Review in the Swedish newspaper Skånskan, February 16.
Queen + Adam Lambert
Jyske Bankboxen, Herning February 15.
4 stars out of 5
”Grandiose, luxurious, and variously professional”
REVIEW. Let’s get it out-of-the-way from the get go to not upset all the doubting hardcore fans; no, you cannot replace Freddie Mercury as the singer of Queen, of course not.
It was not possible previously when Bad Company’s Paul Rodgers did his five-year long stint during the past decade, and it’s not possible now either with the American Idol runner-up Adam Lambert as their front man. A big plus sign between Queen and his name on the posters and t-shirts emphasises that point. So if it ever happens that someone else becomes a proper replacement as the front man of Queen, it’ll be when hell freezes over, to spoof The Eagles’ Don Henley’s rigid opinion on a possible reunion of that particular band when it was spoken of.
However, that does not mean that the remaining members can’t honour their previous front man and at the same time make a whole lot of people happy. Especially if it’s done with such colourful dignity, inspiration and style as it was done on Sunday. Because one can only conclude that this is a combination that works. You could have done without some of the shorter solo numbers but apart from that, this was an as luxuriously grandiose as variously professional event which showcased the band’s work in all its multifaceted adornment. It might sound predictable to describe it all as an unstoppable procession of triumph, but it’s difficult to avoid such statements. With a hit-filled song catalogue like the one Queen possesses, a lot would be needed to not make it a success when the already existing structure is so good.
But it’s worth stressing that the exuberantly energetic Lambert is the vitamin-kick the original duo Brian May and Roger Taylor need in order to be motivated to keep their legacy alive, considering that they’ve now reached their retirement ages, and the 33-year-old did indeed take the command from the first note in the opening numbers One Vision and Stone Cold Crazy, two of the band’s most obvious hard rock songs. The gravitas and showmanship was as convincing as the pitch perfect voice. But there would be even more memorable moments. The always sorrowful Who Wants to Live Forever was filled to the brim with grand emotions and class that almost equalled the original.

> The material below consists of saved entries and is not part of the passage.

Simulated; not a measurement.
{"formula": "VF4", "space_group": "P2_1/c", "property": "orbital make-up of the electronic states", "method": {"name": "r²SCAN+U+rVV10 (U = 1 eV on V), with Löwdin's projections of the states", "program": "our DFT code", "known_error": "In our tests on eleven compounds of Cr to Ni, VASP's U, which acts on other orbitals than our DFT code's, gave the d states 1 to 9 points more of the valence edge, in one made the lowest empty state another band's, and moved the d states' centre up by up to 0.4 eV and the anion's p down by up to 0.6 in the five where those were compared, while another choice of orbitals often changes a share by 10 to 60% of itself."}, "notes": ["Our DFT code projects the states on free atoms' orbitals, made orthogonal by Löwdin's method, and our own script averages over energy, so counts and shares are approximate.", "A shell's centre is the mean energy of the middle 80% of its filled states, over all its element's atoms, and its marks are the means around their 10% and 90% points. Its count includes its share of the bonds, so a formally empty shell has one too.", "What a shell has below the lowest energy that is counted, as in the 2s bands of N, O and F, is left out, so its count can be short.", "Energies are from the valence-band top, and states are counted down to −12 eV. A shell may have gaps between its marks, so its centre is a mean and needn't be a level. Weight in a distant band can pull a mark far out, and the centre too.", "The U lowers the filled states of the shell that it acts on and raises the empty ones, so these figures depend on its size.", "The shares of the highest filled and the lowest empty state are means over any states that are degenerate with them. Those within 0.3 eV can differ, since a flatter band nearby can outweigh that state.", "The rest of the states lies in shells that aren't named, such as most elements' outer s, or in no orbital, as between the atoms. Most metals' empty p shells aren't projected on, so their neighbours' counts and shares take in part of that weight.", "The remaining notes are on the crystal's structure and ground state.", "In our tests on five chlorides and bromides, the gap in r²SCAN with a U was up to 1.5 eV too narrow. We have tested no fluoride, whose gap may be several eV too narrow.", "r²SCAN+U+rVV10 can choose the wrong magnetic order, or give one to a crystal that really has none.", "A U can give moments to a compound with one d electron that really has none, as it does the metal SrVO₃, and VO₂, whose ions really pair."], "caution": "The crystal's structure or ground state is in some doubt; see the notes after the results.", "structure": {"cell": {"a": 5.205, "b": 4.931, "c": 5.333, "beta": 118.09}, "sites": [["V", "2a", 0, 0, 0], ["F", "4e", 0.1056, 0.1878, 0.3516], ["F", "4e", 0.3503, 0.6253, 0.6355]], "relaxed_in": "r²SCAN+U+rVV10 (U = 1 eV on V)", "starting_structure": "a measured one from the Crystallography Open Database"}, "values": {"filled_shells": {"V 3d": {"electrons_per_atom": 2.7, "centre_eV": -3.63, "lower_mark_eV": -6.0, "upper_mark_eV": -0.1}, "F 2p": {"electrons_per_atom": 5.5, "centre_eV": -3.76, "lower_mark_eV": -5.6, "upper_mark_eV": -2.4}}, "shares_within_0.3_eV_of_the_valence_band_top_percent": {"V 3d": 76, "F 2p": 22, "the rest": 2}, "shares_within_0.3_eV_of_the_conduction_band_bottom_percent": {"V 3d": 76, "F 2p": 22, "the rest": 2}, "shares_of_the_highest_filled_state_percent": {"V 3d": 74, "F 2p": 24, "the rest": 2}, "shares_of_the_lowest_empty_state_percent": {"V 3d": 78, "F 2p": 21, "the rest": 2}}, "ground_state": {"method": "r²SCAN+U+rVV10", "program": "our DFT code", "energy_above_hull_meV_per_atom": 0, "magnetic_order": "antiferromagnetic"}, "notes_on_the_results": {"notes": ["The remaining notes are on the crystal's structure and ground state.", "Its volume ends 6% smaller than in the measured structure from which it began. The calculation leaves out thermal and zero-point expansion.", "The electrons with a U may settle in several states, and this is the lowest that a search found in this cell."]}, "run_times": {"this_property": ["Our DFT code, r²SCAN+U+rVV10 single point with density of states (10 atoms, 180 k-points, 1,584-point k-mesh for the density of states, spin-polarised): 58 s on 16 vCPUs (AMD EPYC)."]}}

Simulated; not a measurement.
{"formula": "LaRhPdSn", "space_group": "P-6m2", "property": "relaxed structure and formation energy", "method": {"name": "r²SCAN", "program": "dft", "known_error": "On alloys and other crystals with few anions or none in our tests, it missed measured formation enthalpies by 0.05 eV per atom and volumes by 1.5% on average. Its competing phases and elements may have used any of our builds. Put on one zero, their energies agreed within 0.13 meV per atom in nine of ten, but about one magnetic run in fifty ended in another state."}, "notes": ["A learned potential took the relaxation's first steps, and DFT finished it. No distortion of lower symmetry was looked for, except any that an order of spins or orbitals brings, so the crystal may be unstable against one.", "The values with spin–orbit coupling rest on a further run, with no atom moved. All the others leave it out.", "The hull is built from a list of measured and predicted phases of these elements, in the same method. Most of those were relaxed by a learned potential and then loosely by DFT, which in a few left the potential's cell as it was.", "In our tests the cohesive energies of 22 transition metals missed by 0.4 eV per atom on average, and a compound carries its elements' errors in proportion.", "The states at the Fermi level are averaged over about 0.1 eV.", "A label such as La1 counts that element's sites, in the structure's order.", "The formation energy is relative to double hcp La, fcc Rh, fcc Pd (ferromagnetic in r²SCAN, unlike the real metal; the moments lower that metal by about 10 meV per Pd atom) and grey Sn.", "Our list of phases has no other structure of this formula, so none was compared.", "r²SCAN puts grey tin, the reference for Sn, about 0.1 eV per atom too far below white tin, the metal (against the real difference in Mehl et al., arXiv:2010.07168). So a metal's formation energy can be about 0.1 eV too high for each Sn atom, as our fit to measured intermetallics also finds, with a wide scatter. That changes its energy above the hull only where elemental Sn is a competing phase."], "values": {"formation_energy_eV_per_atom": -0.82, "energy_above_hull_meV_per_atom": 43, "cohesive_energy_eV_per_atom": 5.0, "band_gap_eV": 0.0, "states_at_fermi_level_per_eV_per_atom": 0.51, "unenhanced_sommerfeld_coefficient_mJ_per_K2_per_mol_of_atoms": 1.21, "density_g_per_cm3": 8.94, "volume_Å3_per_atom": 21.68, "magnetic_order": "none", "formation_energy_with_spin_orbit_eV_per_atom": -0.819, "band_gap_with_spin_orbit_eV": 0.0, "states_at_fermi_level_with_spin_orbit_per_eV_per_atom": 0.52, "dimensions_of_bonding": 3, "is_polar": false, "nearest_neighbours_Å": {"Rh–Sn": 2.7, "Pd–Sn": 2.77, "La–Rh": 2.99, "La–Pd": 3.12}, "neighbours": {"La1": "2 Rh at 2.99 Å, 6 Pd at 3.12 Å and 6 Sn at 3.62 Å", "La2": "2 Pd at 3.13 Å, 6 Rh at 3.19 Å and 6 Sn at 3.51 Å", "Rh": "3 Sn at 2.70 Å, 3 Pd at 2.97 Å and 4 La (1 at 2.99 and 3 at 3.19 Å)", "Pd": "3 Sn at 2.77 Å, 3 Rh at 2.97 Å, 4 La (3 at 3.12 and 1 at 3.13 Å) and 1 Pd at 3.29 Å", "Sn": "3 Rh at 2.70 Å, 3 Pd at 2.77 Å and 6 La (3 at 3.51 and 3 at 3.62 Å) [distorted icosahedron]"}, "shortest_distances_of_other_pairs_Å": {"Rh–Rh": 3.55}, "lowest_mixture_of_other_formulas": [{"formula": "LaRh3Sn2", "space_group": "P6mm", "share_of_atoms": 0.321, "formation_energy_eV_per_atom": -0.762, "structure_is_by_analogy": true}, {"formula": "La4Pd12Sn", "space_group": "Im-3m", "share_of_atoms": 0.304, "formation_energy_eV_per_atom": -0.85, "structure_is_from": "Alexandria"}, {"formula": "LaRhSn", "space_group": "P-62m", "share_of_atoms": 0.214, "formation_energy_eV_per_atom": -0.937, "structure_is_from": "the Materials Project"}, {"formula": "La3RhPd2Sn3", "space_group": "P-62m", "share_of_atoms": 0.161, "formation_energy_eV_per_atom": -0.993, "structure_is_from": "OQMD"}], "energy_above_that_mixture_meV_per_atom": 43}, "structure": {"cell": {"a": 4.581, "c": 9.542}, "sites": [["La", "1a", 0, 0, 0], ["La", "1d", "1/3", "2/3", 0.5], ["Rh", "2g", 0, 0, 0.3139], ["Pd", "2h", "1/3", "2/3", 0.1724], ["Sn", "2i", "2/3", "1/3", 0.2583]], "relaxed_in": "r²SCAN", "before_relaxation": {"source": "a calculated one from the Open Quantum Materials Database", "space_group": "P-6m2", "cell": {"a": 4.61, "c": 9.426}, "sites": [["La", "1a", 0, 0, 0], ["La", "1d", "1/3", "2/3", 0.5], ["Rh", "2g", 0, 0, 0.321], ["Pd", "2h", "1/3", "2/3", 0.1685], ["Sn", "2i", "2/3", "1/3", 0.2589]]}}, "notes_on_the_results": {"notes": ["No lower state came from starting with parallel or opposed spins."]}, "run_times": {"relaxation_and_ground_state": ["The learned potential PET-MAD, first guess at the structure, which DFT may not use (8 atoms): 14 s on 4 vCPUs (AMD EPYC).", "r²SCAN single point, 9 runs: from 10 s (8 atoms, 256 k-points, light settings) to 34 s (16 atoms, 128 k-points, spin-polarised, light settings) on 4 vCPUs, summing to 3.0 min.", "r²SCAN single point, 2 runs (16 atoms, 128 k-points, spin-polarised, light settings): 19 to 28 s each on 16 vCPUs (AMD EPYC).", "r²SCAN relaxation (8 atoms, 256 k-points, 5 steps): 24 s on 4 vCPUs (AMD EPYC).", "r²SCAN single point with band energies (8 atoms, 324 k-points, bands at 114 k-points): 34 s on 4 vCPUs (Intel Xeon).", "r²SCAN single point with density of states (8 atoms, 147 k-points, 1,176-point k-mesh for the density of states): 21 s on 4 vCPUs (Intel Xeon).", "r²SCAN+SOC single point with density of states (8 atoms, 147 k-points, 1,176-point k-mesh for the density of states): 19 s on 16 vCPUs (AMD EPYC).", "Together these used 36 vCPU-minutes."]}}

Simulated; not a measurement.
{"molecule": "SiCl2(SMe)", "what": "The cross section and rate for the ionisation of dichloro(methanethiolato)silicon by electrons, with its polarisability, in the gas", "formula": "CH3Cl2SSi", "ligands": {"SMe": "methanethiolato"}, "about": "Each species is calculated as one molecule in vacuum, in its lowest form found. Molecules are chosen to fill series, and some have never been made.", "series": ["The ions of MCl2(SMe), in the gas", "The ions of Si(SMe)X2, in the gas", "The ions of SiCl2X, in the gas"], "method": {"structure": "The lowest form found of the neutral, a doublet, from starts that the learned potential OrbMol-v2 proposed. It was relaxed in ωB97X-D3(BJ), in PySCF.", "cross_section": "The binary-encounter-Bethe (BEB) model of Kim and Rudd (Phys. Rev. A 50, 3954), a formula with no fitted constant, on the binding and kinetic energies of Hartree–Fock orbitals from PySCF 2.15.1. Those are in def2-TZVP. The highest level is moved to ωB97M-V's vertical ionisation energy, and the others keep Hartree–Fock's, which are often too deep. The rates depend strongly on those levels, so they're rougher than the peak. It's the total over all the ions that a collision gives, but leaves out excitation followed by autoionisation. Atoms beyond Ne have that basis uncontracted, and SBKJC core potentials, after Huo and Kim (Chem. Phys. Lett. 319, 576). Ionisation from those cores is left out.", "dipole_and_polarisability": "ωB97M-V without its VV10 term, in PySCF, with all electrons in x2c-TZVPPall and diffuse functions. The polarisability is the electronic part alone, from the dipole in small static fields."}, "checks_against_measurements": ["On 21 measured peak cross sections of main-group molecules (organics, etchants and a few radicals), BEB is off by a mean of 1.41 Å² (15.7%), which passes the limit of 20% that was set beforehand, as do its trends. It had no case like this one, so this counts as unchecked.", "The rates, and the cross sections away from the peak, aren't checked.", "On 16 measured polarisabilities (of hydrides, halides, three metallocenes and OsO4), ωB97M-V is off by a mean of 0.31 Å³ (3.6%), which passes the limit of 6% that was set beforehand, as do its trends. It had no case like this one, so this counts as unchecked."], "vertical_ionisation_energy_eV": {"ωB97M-V": 8.18, "PBE0-D3(BJ)": 8.31, "r²SCAN-D4": 8.27, "B2GP-PLYP-D3(BJ)": 8.24, "CCSD(T)": 8.25}, "Hartree–Fock_orbitals_[binding_eV,kinetic_eV,electrons]": [[9.3, 19.6, 1, "moved to the ionisation energy"], [10.3, 20.0, 1], [10.7, 20.5, 1], [12.1, 21.8, 1], [12.6, 22.2, 1], [12.7, 24.3, 3], [13.2, 23.8, 2], [13.5, 23.3, 1], [13.7, 20.9, 1], [14.3, 19.8, 1], [14.5, 23.3, 2], [15.2, 22.0, 1], [15.5, 22.1, 1], [16.7, 24.4, 4], [18.0, 18.2, 1], [18.9, 16.5, 1], [24.0, 23.3, 2], [28.7, 22.6, 2], [29.8, 14.8, 2], [30.6, 13.0, 2], [306.8, 436.0, 2]], "BEB_cross_section_Å²": {"10 eV": 0.262, "12 eV": 0.755, "15 eV": 2.36, "20 eV": 6.0, "30 eV": 10.9, "50 eV": 14.7, "70 eV": 15.3, "100 eV": 14.5, "200 eV": 11.1, "500 eV": 6.31, "1000 eV": 3.77}, "its_peak": {"eV": 68, "Å²": 15.3}, "BEB_rate_coefficient_for_Maxwellian_electrons_m³_per_s": {"kT = 2 eV": {"value": 4.8e-16, "with_the_methods'_highest_and_lowest_ionisation_energies": [4.5e-16, 4.8e-16]}, "kT = 3 eV": {"value": 3.5e-15, "with_the_methods'_highest_and_lowest_ionisation_energies": [3.4e-15, 3.5e-15]}, "kT = 5 eV": {"value": 2.2e-14, "with_the_methods'_highest_and_lowest_ionisation_energies": [2.2e-14, 2.2e-14]}, "kT = 10 eV": {"value": 1.1e-13, "with_the_methods'_highest_and_lowest_ionisation_energies": [1.1e-13, 1.1e-13]}}, "in_ωB97M-V": {"dipole_moment_D": 2.28, "mean_polarisability_Å³": 13.7}, "atoms_in_ωB97X-D3(BJ)_Å": "Si 0.000 0.000 0.000; Cl -0.921 -1.840 0.077; Cl -1.290 1.434 0.679; C 1.435 -0.940 -2.450; S 0.478 0.533 -1.981; H 1.745 -0.788 -3.483; H 0.817 -1.834 -2.385; H 2.321 -1.046 -1.825", "run_times": ["ωB97X-D3(BJ) relaxations of a neutral species, with its vibrations, and its single points in four functionals and with spin–orbit coupling, and its ions at that structure, its Hartree–Fock orbitals and its dipole in small fields, in PySCF (8 atoms): 897 s on 4 vCPUs (AMD EPYC)."]}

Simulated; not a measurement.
{"formula": "LaIrF6", "space_group": "Fm-3m", "property": "large polarons", "method": {"name": "r²SCAN, by Fröhlich's model and Feynman's solution of it, from the band masses, the Born charges and the vibrations at Γ", "program": "dft", "known_error": "In our tests on six simple semiconductors and halides, the electrons' coupling lay within 20% of the value that follows from measurements in five (listed by Devreese, arXiv:cond-mat/0004497) and was half of it in CuCl (whose measured phonon we took from memory), and holes, edges of d or f bands and compounds of Pb, Bi or Po weren't tested."}, "notes": ["Spin–orbit coupling is left out. Where an edge is made of the levels of Ir, other than s levels, it can change that carrier's mass severalfold, and the other values change with the mass.", "Masses are in electron masses, at the polar phonons' energy from each band edge, and α is the Fröhlich coupling. The model leaves out short-range forces, which can trap a carrier whatever its α.", "The remaining notes are on the crystal's structure and ground state.", "In our tests on compounds of Rh, Ir, Pd, Pt or Au with oxygen or a halogen, the gap in r²SCAN was typically 30 to 50% narrower than HSE06's, which may itself be too wide.", "With spin–orbit coupling a gap in r²SCAN is usually too narrow, so it needn't be nearer the real one than the gap without."], "caution": "Some of these results are doubtful; see the notes after them.", "values": {"electron_frohlich_coupling": null, "electron_polaron_binding_meV": null, "electron_polaron_mass_m_e": null, "hole_frohlich_coupling": null, "hole_polaron_binding_meV": null, "hole_polaron_mass_m_e": null, "mean_longitudinal_polar_phonon_meV": null}, "structure": {"cell": {"a": 8.646}, "sites": [["La", "4a", 0, 0, 0], ["Ir", "4b", 0.5, 0.5, 0.5], ["F", "24e", 0.2685, 0, 0]], "relaxed_in": "r²SCAN", "starting_structure": "a calculated one from the Alexandria database"}, "ground_state": {"method": "r²SCAN", "program": "dft", "energy_above_hull_meV_per_atom": 105, "magnetic_order": "none"}, "notes_on_the_results": {"notes": ["A vibration at Γ is too near zero to tell whether the crystal would distort. It lies at 23i cm⁻¹, and its kinetic energy is 100% F.", "ε∞ is 2.35. What follows is for the undistorted crystal, and leaves out any vibration that stays imaginary with the long wave's own field. By the others, 1/ε∞ − 1/ε₀, as a mean over directions, is 0.220. The longitudinal polar modes that screen most lie between 24 and 75 meV. One mean stands for them only roughly. Of all this, only ε∞ counts as a value.", "Electrons, at Γ: the conductivity mass is 1.8, and α uses ⟨√m⟩² = 2.5, over 2 bands. Summed over the polar modes, α is 5.87, and with a mean phonon of 51 meV the length √(ħ/2mω) is 5.4 Å. The polaron is bound by 336 meV, and its mass is 20. With the band's anisotropy, the coupling is taken to add to the polaron's mass as α = 6.71 would in a round band. The bands' mixing, which is left out, would make the polaron heavier. By direction and band, the masses run from about 0.82 to 21 or more, so one mass stands for them only roughly. The polaron's binding and mass are unsure, since so strongly coupled a carrier may well trap itself and hop, which a large polaron's model doesn't describe. At 0.73 Å⁻¹ from this edge the band is still within 0.03 eV of it, where even the heaviest fitted mass would put it 0.10 eV away. So the band is flatter along that way than the model takes it to be, or has another valley there, and these carriers' values are rough. None of these numbers for the electrons counts as a value, since the crystal may distort.", "Holes, at X: their bands are flat in some direction, so they have no mass, and the model doesn't apply."]}, "run_times": {"this_property": ["r²SCAN DFPT Γ-point phonons, permittivity and Born charges with their ground state (8 atoms, 5×5×5 k-mesh, further k-points of its own for the field's response): 16 s on 16 vCPUs (Intel Xeon).", "r²SCAN single point with band energies, 4 runs (8 atoms, 4×4×4 k-mesh): from 6 s (bands at 1 k-point) to 29 s (bands at 56 k-points) on 4 vCPUs (Intel Xeon), summing to 64 s.", "Together these used 8.5 vCPU-minutes."]}}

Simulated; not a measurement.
{"formula": "MgTe", "space_group": "F-43m", "property": "piezoelectric response", "method": {"name": "r²SCAN+rVV10, from the Berry phases and stresses of strained cells, the Born charges and the vibrations at Γ, at 0 K, with the response to a field in r²SCAN", "program": "dft", "known_error": "In our tests of r²SCAN on three crystals like wurtzite, d₃₃ was 2 to 20% from the measured one, and a soft crystal's coefficients, or those whose electrons' and atoms' parts largely cancel, can be much further off."}, "notes": ["The coefficients are the independent ones of one domain, in Voigt's notation, with x along a and y in the plane of a and b. e is for a held strain, and d for a free crystal.", "The values leave out spin–orbit coupling.", "The remaining notes are on the crystal's structure and ground state.", "The gap in r²SCAN+rVV10 is typically 20 to 30% too narrow, by our tests.", "With spin–orbit coupling a gap in r²SCAN+rVV10 is usually too narrow, so it needn't be nearer the real one than the gap without."], "caution": "Some of these results are doubtful; see the notes after them.", "values": {"largest_longitudinal_e_C_per_m2": 0.17, "largest_longitudinal_d_pC_per_N": 4.5, "largest_shear_d_pC_per_N": 7.8, "size_of_hydrostatic_d_pC_per_N": 0.0, "largest_longitudinal_g_mV_m_per_N": 69.3, "largest_thickness_coupling_k2_percent": 0.7, "largest_shear_thickness_coupling_k2_percent": 1.8, "largest_clamped_film_e31f_C_per_m2": 0.15, "largest_harvesting_figure_GPa": 0.4, "e_C_per_m2": {"e14": 0.15}, "d_pC_per_N": {"d14": 7.8}, "elastic_constants_GPa": {"C11": 49.0, "C12": 33.5, "C44": 18.9}}, "structure": {"cell": {"a": 6.441}, "sites": [["Mg", "4a", 0, 0, 0], ["Te", "4c", 0.25, 0.25, 0.25]], "relaxed_in": "r²SCAN+rVV10", "starting_structure": "a calculated one from the Open Quantum Materials Database"}, "ground_state": {"method": "r²SCAN+rVV10", "program": "dft", "energy_above_hull_meV_per_atom": 0, "magnetic_order": "none"}, "notes_on_the_results": {"notes": ["The longitudinal e is largest in size along [111], at +0.17 C/m². Of that, −0.49 comes from the electrons with the atoms held, and +0.66 from the atoms' shifts, which follow the vibration at 242 cm⁻¹ (84% Mg and 16% Te, by kinetic energy).", "A plate's most nearly longitudinal thickness vibration has a coupling k² of up to 0.7%, with the plate's normal along [111]. Along it, the static permittivity with the cell held is 7.2, and the stiffness against stretching is 64 GPa. A shear thickness vibration's k² is up to 1.8%, with the normal along [110].", "In a film that its substrate holds in the plane, the transverse coefficient e₃₁,f, which is the charge on its faces for a stretch in the plane, is up to 0.15 C/m² in size, with the film's normal along [111]. The harvesting figure e₃₁,f²/ε is up to 0.4 GPa, with the normal along [111], where the film's relative permittivity is 7.2.", "In size, the largest longitudinal d is 4.5 pC/N, along [111]. The largest voltage coefficient g of a plate with electrodes on its faces, which is d over the free crystal's permittivity, both along its normal, is 69.3 mV m/N, along [111]. The largest shear coefficient of any cut is 7.8 pC/N in size, with the field along [001], and the shear in the plane normal to the field. The crystal isn't polar, so an equal pressure on all sides gives no polarisation.", "The electrons' and the atoms' parts largely cancel, so e and the figures that follow from it are rough."]}, "run_times": {"this_property": ["r²SCAN+rVV10 finite-difference Γ-point phonons with their ground state (2 atoms, 5×5×5 k-mesh): 18 s on 4 vCPUs (AMD EPYC).", "r²SCAN DFPT permittivity and Born charges with their ground state (2 atoms, 5×5×5 k-mesh, 6×6×6 k-mesh for the field's response in a reduced basis): 33 s on 4 vCPUs (Intel Xeon).", "r²SCAN+rVV10 single point with Berry-phase polarisation, 3 runs (2 atoms, 6×6×6 k-mesh): 5 to 11 s each on 4 vCPUs (AMD EPYC), summing to 26 s.", "Together these used 5.1 vCPU-minutes."]}}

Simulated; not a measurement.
{"formula": "Ta3NiAl2N", "space_group": "Fd-3m", "property": "relaxed structure and formation energy", "method": {"name": "r²SCAN", "program": "dft", "known_error": "On alloys and other crystals with few anions or none in our tests, it missed measured formation enthalpies by 0.05 eV per atom and volumes by 1.5% on average. Its competing phases and elements may have used any of our builds. Put on one zero, their energies agreed within 0.13 meV per atom in nine of ten, but about one magnetic run in fifty ended in another state."}, "notes": ["A learned potential took the relaxation's first steps, and DFT finished it. No distortion of lower symmetry was looked for, except any that an order of spins or orbitals brings, so the crystal may be unstable against one.", "The values with spin–orbit coupling rest on a further run, with no atom moved. All the others leave it out.", "The hull is built from a list of measured and predicted phases of these elements, in the same method. Most of those were relaxed by a learned potential and then loosely by DFT, which in a few left the potential's cell as it was.", "In our tests the cohesive energies of 22 transition metals missed by 0.4 eV per atom on average, and a compound carries its elements' errors in proportion.", "The states at the Fermi level are averaged over about 0.1 eV.", "Our list of phases has no other structure of this formula, so none was compared."], "values": {"formation_energy_eV_per_atom": -0.789, "energy_above_hull_meV_per_atom": 0, "cohesive_energy_eV_per_atom": 6.57, "band_gap_eV": 0.0, "states_at_fermi_level_per_eV_per_atom": 0.42, "unenhanced_sommerfeld_coefficient_mJ_per_K2_per_mol_of_atoms": 0.98, "density_g_per_cm3": 11.7, "volume_Å3_per_atom": 13.57, "magnetic_order": "none", "formation_energy_with_spin_orbit_eV_per_atom": -0.791, "band_gap_with_spin_orbit_eV": 0.0, "states_at_fermi_level_with_spin_orbit_per_eV_per_atom": 0.4, "dimensions_of_bonding": 3, "is_polar": false, "nearest_neighbours_Å": {"Ta–N": 2.15, "Ni–Al": 2.48}, "neighbours": {"Ta": "2 N at 2.15 Å (141° apart), 4 Al (2 at 2.73 and 2 at 2.97 Å), 2 Ni at 2.97 Å and 8 Ta (4 at 3.04 and 4 at 3.05 Å)", "Ni": "6 Al at 2.48 Å and 6 Ta at 2.97 Å [icosahedron]", "Al": "3 Ni at 2.48 Å, 3 Al at 2.68 Å and 6 Ta (3 at 2.73 and 3 at 2.97 Å) [icosahedron]", "N": "6 Ta at 2.15 Å [NTa₆ octahedron]"}, "lowest_mixture_of_other_formulas": [{"formula": "Ta2N", "space_group": "P-31m", "share_of_atoms": 0.429, "formation_energy_eV_per_atom": -1.035, "structure_is_from": "the Materials Project"}, {"formula": "Ta2NiAl3", "space_group": "P6_3/mmc", "share_of_atoms": 0.429, "formation_energy_eV_per_atom": -0.532, "structure_is_from": "Alexandria"}, {"formula": "NiAl", "space_group": "Pm-3m", "share_of_atoms": 0.143, "formation_energy_eV_per_atom": -0.676, "structure_is_from": "the Materials Project"}], "energy_above_that_mixture_meV_per_atom": -21}, "structure": {"origin_choice": 2, "cell": {"a": 11.498}, "sites": [["Ta", "48f", 0.4379, 0.125, 0.125], ["Ni", "16c", 0, 0, 0], ["Al", "32e", 0.2075, 0.2075, 0.2075], ["N", "16d", 0.5, 0.5, 0.5]], "relaxed_in": "r²SCAN", "before_relaxation": {"source": "a guess, made by putting other elements into another crystal's structure, and relaxing or resizing it with learned potentials", "space_group": "Fd-3m", "origin_choice": 2, "cell": {"a": 11.491}, "sites": [["Ta", "48f", 0.4389, 0.125, 0.125], ["Ni", "16c", 0, 0, 0], ["Al", "32e", 0.2068, 0.2068, 0.2068], ["N", "16d", 0.5, 0.5, 0.5]]}}, "notes_on_the_results": {"notes": ["The formation energy is relative to bcc Ta, ferromagnetic fcc Ni, fcc Al and N₂ molecules.", "The relaxed crystal is itself among the listed phases, one built by analogy with a form of Ti₃NiAl₂N.", "No lower state came from starting with parallel or opposed spins. The first, coarse run had moments, which died in the relaxation."]}, "run_times": {"relaxation_and_ground_state": ["The learned potential PET-OMat, first guess at the structure, which DFT may not use (28 atoms): 11 s on 4 vCPUs (AMD EPYC).", "r²SCAN single point, 4 runs (28 atoms): from 15 s (108 k-points, light settings) to 21 s (6×6×6 k-mesh) on 4 vCPUs, summing to 69 s.", "r²SCAN single point, 6 runs (spin-polarised, light settings): from 7 s (28 atoms, 5×5×5 k-mesh) to 61 s (56 atoms, 54 k-points) on 16 vCPUs, summing to 2.6 min.", "r²SCAN relaxation, 2 runs (28 atoms, 5×5×5 k-mesh, spin-polarised, 5 steps): 18 to 19 s each on 16 vCPUs (Intel Xeon).", "r²SCAN single point with band energies (28 atoms, 5×5×5 k-mesh, bands at 29 k-points): 9 s on 16 vCPUs (AMD EPYC).", "r²SCAN single point with density of states (28 atoms, 4×4×4 k-mesh, 8×8×8 k-mesh for the density of states): 9 s on 16 vCPUs (AMD EPYC).", "r²SCAN+SOC single point with density of states (28 atoms, 4×4×4 k-mesh, 8×8×8 k-mesh for the density of states): 27 s on 16 vCPUs (AMD EPYC).", "Together these used 70 vCPU-minutes."]}}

In similar fashion, I imagine that Mercury was smiling in heaven when the leather clad Lambert performed a sparkly, theatrical, tongue-in-cheek version of Killer Queen whilst posing on a divan at the edge of the stage. And speaking of Freddie, it might just have been May’s interpretation of Love of My Life that was the night’s most touching moment. A montage of the singer flashed by on the video screen as the guitarist sang, and it was also then that you understood and realised just how much he still misses his friend. Therefore, it was a given that Bohemian Rhapsody was performed with both Lambert and Mercury on vocals. In that way, the deceased rock legend was almost present for real. Which I think he would have appreciated. Because this show was exactly as pompously rich, glamorous, and tastefully over the top as you have the right to expect in a Queen context.